Senator McCain announced he is suspending his campaign to return to Washington and focus on the "historic" crisis facing the U.S. economy:
McCain said it was time for both parties to come together to solve economic crisis.McCain also urged organizers of Friday's presidential debate to postpone the event and for President Bush to convene a meeting with the Congressional leadership.
The Arizona senator called on his Democratic rival, Barack Obama, to do the same.
The Obama campaign announced that Obama would make a statement shortly.
Watch Senator McCain's announcement:
McCain once again proves he is the more grown-up presidential contender by putting "Country First."
As my esteemed RedState colleague, Brian Faughnan, put it:
It seems to me that McCain has been trying, nine ways to Sunday, to show the American people that he is the responsible, serious, bipartisan candidate in this race. Let's do townhalls together. Let's have unity government. Let's suspend politics for Katrina. Let's go to Iraq together.
Media reports indicate congressional Democrats and Republicans alike are anxiously looking to Senator McCain for guidance on the proposed bailout package for the financial sector.
According to U.S. News Political Bulletin, stories suggest McCain's stance on the bail out could prove decisive to its passage. ABC World News, reported McCain "may hold the fate of the $700 billion bailout proposal in his hands. Even with Vice President Dick Cheney lobbying hard for the bill today, top congressional Republicans say if McCain does not support the bill, it will likely die" and "Democratic leaders have told the White House a deal without McCain on board will mean no sale."

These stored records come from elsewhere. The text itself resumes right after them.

Calculated properties

compound	symmetry	case	method	calculated band gap [eV]	experiment
CuKS	Pnma, #62	-	hybrid DFT (HSE06)	3.08	-
ZnMgO2	P4/mmm, #123	at 15 GPa	TPSS	2.28	ZnMgO2 (alloy, P63mc): band gap 4.5 eV (film)
Sc3GeTe2	Immm, #71	using the Sc3SiTe2 cell parameters	DFT (r2SCAN)	0.00	-
MgAl2Se4	I-42m	+3% biaxial strain in the (001) plane	GW (G0W0 from r2SCAN)	3.61	-
CdCu2SiS2Te2	C2, #5	-	DFT (LDA)	0.63	-
Zn4Au4Y2CaSr	C2/m, #12	(001) in-plane biaxial strain of +2.4%, no out-of-plane cell relaxation	DFT (r2SCAN)	0.00	-
KBaBi	F-43m	on the lattice of KBaSb	DFT (r2SCAN)	1.18	-
BeSiAs2	I-42d, #122	using the BeSiP2 cell parameters	GW (G0W0 from r2SCAN)	1.31	-
AgLi4Br5	R3m, #160	-	B3PW91	4.17	-
ZnHOF	R3m, #160	initial space group Cm	DFT (LDA)	2.85	ZnHOF (Pna21): optical gap 3.25 eV (298 K, indirect transition assumed, UV-Vis Tauc plot)
Zr2N2O	C2/m, #12	-	HISS	3.35	-
HgPdS2	P3m1, #156	using the PtHgS2 cell parameters	DFT (PBEsol)	0.30	-
Cu2RuSc3	P4/mmm, #123	-	WC	0.00	-
GaZn2AgBa	Imm2, #44	at 2 GPa	HISS+SOC	0.00	-
AlSr	Cmcm, #63	-	hybrid DFT (HSE06)	0.00	-
GaZr2Sb3	P-4m2, #115	-	HISS+SOC	0.00	-
Cd3Mg2Se5	R3m, #160	-	B1WC	1.98	-
AlGaInP3	C2221, #20	-	GW (G0W0 from r2SCAN)	2.21	-
alpha-SnS	Pnma	-1.5% biaxial strain in the (001) plane	CAM-B3LYP	3.81	unstrained SnS (orthorhombic, Pnma): band gap 1.1 eV (approximate)
MgZnS2	P3m1	+2% uniaxial strain along [1-100]	hybrid DFT (HSE06)	3.57	-
magnesium boron nitride (Mg3BN3)	P4/mmm, #123	optimization started from an orthorhombic Pmmm cell	hybrid DFT (HSE06)	1.19	-
InNaCs2H6	Fm-3m, #225	-	r2SCAN+D3(BJ)	1.81	-
GaIr2Mo	P4/mmm, #123	-	PBEsol+DMFT	0.00	-
InK3Br4	I4/mmm, #139	-	DFT (r2SCAN)	2.72	-
In4Ga2P3As3	P3m1	at 4 GPa	MGGAC	1.34	-
pyrite-type silicon dioxide	-	at 6 GPa	DFT (r2SCAN)	5.66	SiO2 (phase not stated) at ambient pressure: band gap 9.0 eV (300 K)
SnIn5Ni2Sr2	C2, #5	-	hybrid DFT (HSE06)	0.00	-
Al5CuTa2	P4/mmm, #123	-	mBEEF	0.00	-
CdThNAs	R-3m, #166	+1.5% strain applied along the [11-20] axis	DFT (PBEsol)	0.40	-
calcium diazenide (CaN2)	I4/mmm, #139	using the SrN2 cell parameters	vdW-DF-C09	0.00	-
zirconium ditelluride (ZrTe2)	R-3m, #166	-	HSE12	0.00	-
Zn3MgS4	C2/m, #12	using the MgCd3S4 cell parameters	hybrid DFT (HSE06)	2.07	Zn0.75Mg0.25S (alloy, P63mc): band gap 3.95 eV (film, 300 K, optical transmission)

Crystal	Symmetry	Case	Method	Atomic volume [Å3/atom]	expt.
trigonal Cu3Ni4Ge2	P-3m1	-	r²SCAN	11.4	-
hexagonal Sr3PdAl3Ge2	P-62m	-	LDA	21.7	-
sphalerite-type cadmium selenide	-	under biaxial strain of +2.4% in the (110) plane	PET-OMAD-S (machine-learned potential)	28.8	unstrained CdSe (P63mc): volume 28.05 Å³/atom (diffraction)
tetragonal FrCs4HBr4	I4/m	uniaxial strain ε = +3% along [100]	PBEsol	45.2	-
TaAs	I41md	-	optB88-vdW	17.7	-
cubic SnHfF6	Fm-3m	-	PBEsol	21.0	-
hexagonal Cr2AlB	P63/mmc	uniaxial strain ε = +0.8% along [11-20]	r²SCAN	11.3	-
monoclinic Mg3NCl2I	Pm	-	r2SCAN+rVV10	23.2	-
tetragonal ordered Al0.5Ga0.5P	P-4m2	superlattice with a 2 + 2 repeat	OFR2	20.2	-
Cu2GeS3	P31m	-	PET-MAD-S 1.6 (machine-learned potential)	18.5	-
tetragonal CoNiAg	I4mm	-	r²SCAN	13.0	-
orthorhombic InAl2As3	Imm2	-	PBEsol	24.5	-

Roll Call adds, "According to a Democratic aide familiar with the discussions," Senate Majority Leader Harry Reid told Treasury Secretary Paulson "this week that 'if McCain didn't come out for this thing and come out for it quickly, it was going to begin bleeding Republican votes.' Democrats 'have a very real concern that opposition [from McCain] is going to drive away potential Republican votes,' this aide said."
It's good to see that McCain is taking this seriously, even if Mr. Obama does not. Last week McCain offered a five point plan for resolution of the financial crisis. I still haven't seen a proposed solution from Obama.